The activities of foreign fighters in the Philippines remain an ongoing concern amid fears that the collapse of the IS caliphate could put even more focus on less well-governed parts of western Mindanao as safe havens for IS supporters. Terrorism in the Philippines is largely homegrown, with long-running violence in western Mindanao and the Sulu archipelago. The presence of a relatively small number of foreign fighters, however, has been an important element in helping connect local grievances with global struggles, first with al-Qaeda and now with IS. Groups such as the ASG were formed by Filipinos returning from fighting with al-Qaeda in Afghanistan in the 1980s and early 1990s.
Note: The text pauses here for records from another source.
Calculated properties

Co2Ni (I4/mmm), (110) surface, 8.6 Å film by r2SCAN -> magnetization M 1.50 μB/atom
chalcopyrite copper gallium diselenide (I-42d, No. 122), substitutional As on the Ga site (As_Ga), substituted fraction x = 1/8 by HSE06 -> calculated largest energy gap near the Fermi level 1.121 eV, calculated energy gap between occupied and unoccupied states 1.121 eV; vs experimental value: undoped CuGaSe2 (chalcopyrite, I-42d): band gap 1.68 eV (300 K)
Co3Ag2Cu3 (Cm, No. 8), neutral Cu vacancy (V_Cu) (next to 3 Ag, 5 Co and 4 Cu), 24-atom supercell, referenced to the pure elements by PBEsol -> defect formation energy 1.34 eV
ordered Ga0.125Al0.875P (P3m1, No. 156), neutral P vacancy (V_P) (site 4 of 8), 64-atom supercell, referenced to the pure elements by r2SCAN -> defect formation energy 4.55 eV
NaCl-type plutonium monoselenide, substitutional Ta on the Pu site (Ta_Pu), substituted fraction x = 1/16 by PBEsol -> electronic density of states near the Fermi level (within about 0.4 eV) 2.803 states/eV per atom, spin polarization near E_F 89.36 %, net magnetic moment of the simulation cell (spin only) 85.8 Bohr magnetons, largest local magnetic moment (spin contribution) 5.071 Bohr magnetons
Ti3ZnN (P63/mmc, No. 194), neutral H interstitial defect (H_i), 30-atom supercell, referenced to the pure elements by r2SCAN -> defect formation energy -0.20 eV
Nb3Au2, (110) film, thickness ≈ 10 Å, Ti substituted for the outermost Nb by HSE06 -> electronic density of states near the Fermi level (within about 0.2 eV) 0.538 states/eV per atom, spin polarization near E_F 11.26 %, largest local magnetic moment (spin contribution) 1.439 Bohr magnetons
digallium pentatelluride (Ga2Te5) (I4/m, No. 87) by PBEsol -> calculated bandgap 0.73 eV; vs experimental value: Ga2Te5 (I4/m): smallest direct gap 1.36 eV (film, optical absorption corrected for scattering)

Calculated properties

- TiGaSb (Fdd2): MACE-MPA-0 (machine-learned potential) mean atomic volume 18.1 Å³/atom
- ordered W0.25Mo0.75S0.75Te1.25 (P1), substitutional Cl impurity at the S site (site 3 of 3), 1 out of 6: TPSS (remark: doubtful: it includes the strain energy of another functional's geometry) energy of substitution 1.06 eV
- HfNbC2 (R-3m): DFT-PBE near-Fermi-level density of states (DOS, window half-width ≈ 0.2 eV) 0.327 states/eV per atom, average Fermi velocity 6.261 10⁵ m/s
- HfPtGe2 (Pmn2_1): DFT (LDA) (remark: doubtful: it includes the strain energy of another functional's geometry) E_f -0.53 eV/atom
- ordered Ga0.25Al0.75P0.25As0.75 (R3m): DFT-HSE06 calculated bandgap 2.00 eV
- ordered Sn0.1Ge0.9 (Cm), substitutional P impurity at the Ge site (site 8 of 9), 1 out of 27: DFT-PBEsol near-Fermi-level density of states (DOS, window half-width ≈ 0.4 eV) 0.152 states/eV per atom
- CuSnO2(100) (P4/nmm), 3.8 Å thick: DFT-PBEsol mean NN distance 2.003 Å, film thickness t from the outermost nuclear positions 1.933 Å, shortest interatomic distance d_min 1.905 Å
- Te5Se (C2), substitutional Cl impurity at the Se site, 1 out of 6: rev-vdW-DF2 (remark: doubtful: it includes the strain energy of another functional's geometry) energy of substitution -0.43 eV
- NaCl-type lithium iodide(110), 10.6 Å thick: HSE06@PBE calculated smallest valence-to-conduction band gap at the same k-point 4.473 eV [lab value: bulk LiI (Fm-3m): band gap 5.9 eV]
- Nb2CN (Pmmn), neutral C-on-N antisite, 32-atom cell: DFT-PBE near-Fermi-level density of states (DOS, window half-width ≈ 0.4 eV) 0.391 states/eV per atom
- Ce2BiO2(101) (I4/mmm), 7.6 Å thick: DFT-PBEsol magnetic moment per atom 0.24 μB per atom
- Ti4Ni4SiGe3 (Pm): SevenNet-l3i5 (machine-learned potential) mean atomic volume 13.8 Å³/atom
- AgP2BiSe6 (R-3), atomically thin sheet, 1-layer slab: r2SCAN+rVV10 cleavage energy 0.27 J/m^2
- ZnO (zinc(II) oxide) (P4_2/mnm): HSE06@PBE calculated smallest valence-to-conduction band gap at the same k-point 2.600 eV [lab value: ZnO (P63mc): band gap 3.2 eV (300 K)]
- rutile germania, neutral vacant O site, Ge-rich limit, 48-atom supercell: DFT-PBE (remark: doubtful: it includes the strain energy of another functional's geometry) energy of formation 1.94 eV
- Ti3CN2(001) (Immm), 13.5 Å thick: DFT-PBEsol surface energy γ 2.93 J/m^2
- Al5N2P2As(11-20) (R3m), 5.4 Å thick: DFT-r2SCAN calculated bandgap 0.85 eV
- Sc2CN (P4/mmm): DFT-PBEsol density ρ 4.076 g/cm^3, mean NN distance 2.275 Å, avg. distance from N to its 6 NNs 2.277 Å, avg. distance from C to its 6 NNs 2.277 Å
- BiSbSe2Te (R3m): r2SCAN+D4 harmonic mean of the directional hole effective masses 0.128 m_0
- Hf2Ag (I4/mmm), substitutional Sc impurity at the Hf site, dopant: Sc, 10%: DFT-r2SCAN lattice parameter a 3.189 Å, c-axis length 12.02 Å, average distance from the impurity site to the 12 nearest atoms 3.087 Å, relative change in volume per atom 0.207 %
- alpha-stannous oxide, atomically thin sheet, 1-layer slab: DFT (LDA) calculated bandgap 2.99 eV [lab value: SnO (P4/nmm): optical gap 4.2 eV (nanostructure, 1 layer, electron energy-loss onset)]
- Al3Ga3As4Sb2(010) (Cm), 18.8 Å thick: HSE06@PBE calculated bandgap 1.17 eV
- rock-salt SnSe (Fm-3m), (001) surface, 15.0 Å film: DFT-r2SCAN surface energy γ 0.20 J/m^2
- In2Ga5P7 (R3m), substitutional Zn impurity at the Ga site (site 4 of 5), dopant: Zn, 6.67%: DFT-PBE lattice parameter a 3.968 Å, c-axis length 68.73 Å, average distance from the impurity site to the 4 nearest atoms 2.397 Å, relative change in volume per atom -0.435 %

When four major jihadi groups, including the notoriously ill-disciplined piracy–cum–kidnapping-for-ransom gang, ASG, declared their allegiance to IS in mid-2014, it was seen to be more a branding exercise than a significant strategic realignment. The five-month siege of Marawi that erupted in May 2017 and resulted in the deaths of at least 980 militants (including at least 44 foreigners), 165 security personnel and 87 civilians, made it clear that the IS connection had, in fact, substantially changed the nature of the insurgent conflict.
When the siege began, the Armed Forces of the Philippines confidently declared that the conflict would be over within days. But it was concluded only after the nearly total destruction of the Philippines’ largest Muslim-majority city. Months of artillery barrages and aerial bombardment left the city centre looking like post-IS Mosul. More than 350,000 inhabitants were forced out and most still live in squalid camps. The army declared IS comprehensively beaten, but the structural damage, physical and social, inflicted on Marawi seems certain to sow a bitter harvest of intergenerational radicalisation.
The threat of terrorism in Southeast Asia lies in resilient social networks that have adapted to survive and regenerate in the face of counterterrorism efforts that focus on the tactical and neglect the strategic.